Evolution On The Margins Of Books
I just finished "The Business Of Books" by Andre Schiffrin, which was primarily interesting to me for one reason. The business of publishing that he describes growing up in is not the business that I write about, but then again, it's a publishing world that he's eulogizing. His conclusions about the new world of trade publishing being focused on the frontlist and the bottom line agree with my own observations, though he tends read politics into everything at the same time. I don't believe the publishing business has ever stopped evolving, or that there was ever a time that bestsellers weren't important for various reasons. But I do agree that publishing for backlist potential isn't in fashion at the big trades.
One of the remarkable things about the Internet is the speed at which evolution takes place. It's still a game of incremental changes and survival of the fittest, but the word gets around very quickly and to the winner belong the spoils. When I talk to publishers about working the Internet into their business model, I suspect my enthusiasm sometimes makes it sound like I'm asking them to give up paper books, or distribution relationships. So many publishers have made major commitments to the Internet and received little to show for it because their focus was on budgeting, rather than understanding how a web presence could compliment their existing business model. Evolution may come quickly on the web, but a publisher who tries to get to the finish line in one shot rather than testing incremental adaptations to their organism is just begging to become an evolutionary dead end.

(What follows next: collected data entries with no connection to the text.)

DFT results

Within AM05, BaAs3 (C2/m) (uniaxial [001] strain of +2%) is found to have a volume of 27.9 Å³ per atom.
GaBi3Se2Te4 (Imm2) was studied in PET-MAD-S 1.6 (machine-learned potential), where its lowest optical phonon at the zone centre (negative if imaginary) equals -58.58 cm⁻¹.
Ga4NP2As (P3m1) was studied in optPBE-vdW, where its calculated band gap equals 0.00 eV.
magnesium tetraboride (Pnma) (-1.2% (100) biaxial strain) was studied in HSE06, where its electron effective mass equals 0.44 electron masses.
CoIn3Sb3 (Fmm2) was studied in PBEsol, where its formation energy equals 0.16 eV per atom.
Within LDA, VPt2S6 (P-3m1) (remark: doubtful: it includes the strain energy of another functional's geometry) is found to have a formation energy of -0.64 eV per atom.
Within SOGGA, Ca3SiO (Imma) (+1% uniaxial strain along [010]) is found to have a volume of 20.4 Å³ per atom. Experiment gives unstrained Ca3SiO (Pnma) a volume of 20.98 Å³/atom (diffraction).
Within HSE06, ZnSb2SeSCl2 (Cm) (remark: doubtful: it includes the strain energy of another functional's geometry) is found to have a formation energy of -0.52 eV per atom.
La2HfRh4Sn3 (P-4m2) was studied in BEEF-vdW, where its formation energy equals -0.75 eV per atom.
Ir5Ge (C2/m) was studied in PBEsol, where its density equals 20.24 g/cm³, its mean distance to the nearest neighbour equals 2.702 Å, its lattice constant a equals 4.714 Å, its lattice constant b equals 8.173 Å, its lattice constant c equals 4.678 Å and its β of the conventional cell equals 109.7 °.
orthorhombic dichromium boride (uniaxial ε_[100] = +4.5%, ε_⊥ = 0) was studied in HSE06, where its density of states within about 0.4 eV of the Fermi level equals 0.490 states/eV per atom, its energy relative to the unstrained cell equals 31.70 meV/atom and its uniaxial stress, positive in tension equals 23.49 GPa.
Within PBEsol, Ag8Li (P-3m1) is found to have a volume of 16.5 Å³ per atom.
CdIn4P4Se (R3m) was studied in PET-MAD-S 1.6 (machine-learned potential), where its elastic constant C44 equals 22.11 GPa, its Poisson's ratio (Hill average) equals 0.311, its longitudinal speed of sound in a polycrystal equals 4.437 km/s, its transverse speed of sound in a polycrystal equals 2.322 km/s and its elastic Debye temperature equals 260.2 K.
Within PET-OMat-S (machine-learned potential), MgCoPd2B (P4/mmm) is found to have a volume of 13.5 Å³ per atom.
HfZrZn2Ga4 (I4/mmm) (+1% (110) biaxial strain, out-of-plane dimension fixed) was studied in PBEsol, where its density of states within about 0.2 eV of the Fermi level equals 0.268 states/eV per atom, its energy relative to the unstrained cell equals 2.687 meV/atom and its mean in-plane stress, positive in tension equals 2.727 GPa.
Within PET-OMAD-S (machine-learned potential), Zr4TiMg5 (P4/mmm) (+2% (001) biaxial strain, out-of-plane dimension fixed) is found to have an energy relative to the unstrained cell of 6.932 meV/atom and a mean in-plane stress, positive in tension of 2.581 GPa.
Within PBEsol, TaW2Cu (Fm-3m) is found to have a density of states within about 0.2 eV of the Fermi level of 0.876 states/eV per atom.
Ti5VC2 (Pm) was studied in PET-OMat-S (machine-learned potential) (remark: without LO-TO splitting), where its highest zone-center phonon equals 681 cm⁻¹.
Within TASK, Co12Cu3Pd (P-6m2) is found to have a density of states within about 0.4 eV of the Fermi level of 0.755 states/eV per atom, a spin polarisation near the Fermi level of -68.88 % and a largest spin moment on one atom of 1.877 μB.
Within HSE06+D3, Sn4H6Cl10Ge4 (P-1) is found to have an electron effective mass of 1.09 electron masses.
Within SCAN, Ruddlesden-Popper strontium orthotitanate (+3% [110]/[001] shear strain) (remark: doubtful) is found to have a hole mass (harmonic mean over directions) of 1.509 m_e.
Within r2SCAN, V2TiSi2C5 (P3m1) (+1% (0001) biaxial strain, out-of-plane dimension fixed) (remark: doubtful: the average over energy may be far from the value at the Fermi level itself, and can even change the other way) is found to have a density of states within about 0.2 eV of the Fermi level of 0.417 states/eV per atom.
lithium arsenate (P-43n) was studied in PBE0-1/3, where its onset of strong absorption (10 per μm) equals 8.396 eV, its reflectance at 589 nm equals 5.334 %, its refractive index at 589 nm equals 1.601, its extinction coefficient at 589 nm equals 0.000, its refractive index at 193 nm equals 1.742 and its extinction coefficient at 193 nm equals 0.000.
Within HSEsol, WPd2Ag (P4/mmm) (at 16 GPa) is found to have a volume of 14.4 Å³ per atom.
TiVO3 (Pm-3m) was studied in PBEsol (remark: not the ground state), where its density of states within about 0.2 eV of the Fermi level equals 0.772 states/eV per atom, its spin polarisation near the Fermi level equals 99.29 % and its largest spin moment on one atom equals 2.713 μB.
Hf2Pt3SSe9 (Cm) was studied in LDA, where its calculated band gap equals 0.43 eV.
C15 NbCr2 (Fd-3m) (uniaxial [110] strain of -1%) was studied in PBEsol+DMFT, where its largest lasting moment of a d shell in the paramagnet equals 0.240 μB, its largest instantaneous moment of a d shell equals 2.003 μB and its mass enhancement of the quasiparticles equals 1.258.
Within PET-MAD-S 1.6 (machine-learned potential), Cd5MgSSe5 (P3m1) (remark: without LO-TO splitting) is found to have a highest zone-center phonon of 319 cm⁻¹.
Within HSE06, InAl5As4P2 (P3m1) (external pressure of 4 GPa) is found to have an onset of strong absorption (10 per μm) of 3.666 eV, a reflectance at 589 nm of 24.41 %, a refractive index at 589 nm of 2.953, an extinction coefficient at 589 nm of 0.000, a refractive index at 193 nm of 2.117 and an extinction coefficient at 193 nm of 2.978.
Within PBEsol, V6OsCo (Pm-3) is found to have a formation energy of -0.26 eV per atom.
LuCuO3 (Pm-3m) (lattice fixed to that of LaCuO3) was studied in TPSS, where its density of states within about 0.2 eV of the Fermi level equals 0.220 states/eV per atom.
Within MN15-L, HfPtS3Te (P3m1) (uniaxial [0001] strain of +1.5%) is found to have an onset of strong absorption (10 per μm) of 1.513 eV, a reflectance at 589 nm of 36.44 %, a refractive index at 589 nm of 3.412, an extinction coefficient at 589 nm of 1.417, a refractive index at 193 nm of 2.350 and an extinction coefficient at 193 nm of 1.716.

Changes on the margins of any business lead to big effects over time. Positive changes to book margins (ie, the gross profit per book) when publishers face very similar costs for NYC office space, printing and authors may make the difference as to which publishers survive in the long run. Winnowing out the weaker publishers may be a process of a few percentage points on the margins, not spectacular blow-ups due to over-sized advances that don't pay out or huge bookstore returns of no longer promising titles. All things being equal, if two publishers are competing in similar areas with similar staff and cost structures, I would expect the publisher who adapts better to the Internet to be the publisher who survives. But bestseller obsessed publishers think, "If the Internet didn't work for Stephen King, how could it do anything for us?"
I believe, from multiple discussions with publishers whose Internet efforts are highly limited, that the stumbling point is the mental commitment to learning something new. Most publishers have no trouble coming up with a budget for web design and upkeep, but their desire is to write a contractor a check and not hear about it again. The website, for them, is like a space advertisement intended more for branding purposes than anything else. But those same publishers would be horrified if they found they'd spent fifty cents a book more on printing than everybody else in the business for the same quality product. Survival in the long haul is often a question of being a second faster or fifty cents cheaper. Publishers who don't spend any money on marketing, on title acquisition, on direct sales, peer reviews, focus groups and public relations can afford to ignore their websites as long as the e-mail works. Publishers who do spend money on those activities and hope to be around after the next meteor hits had better start evolving now, a little at a time.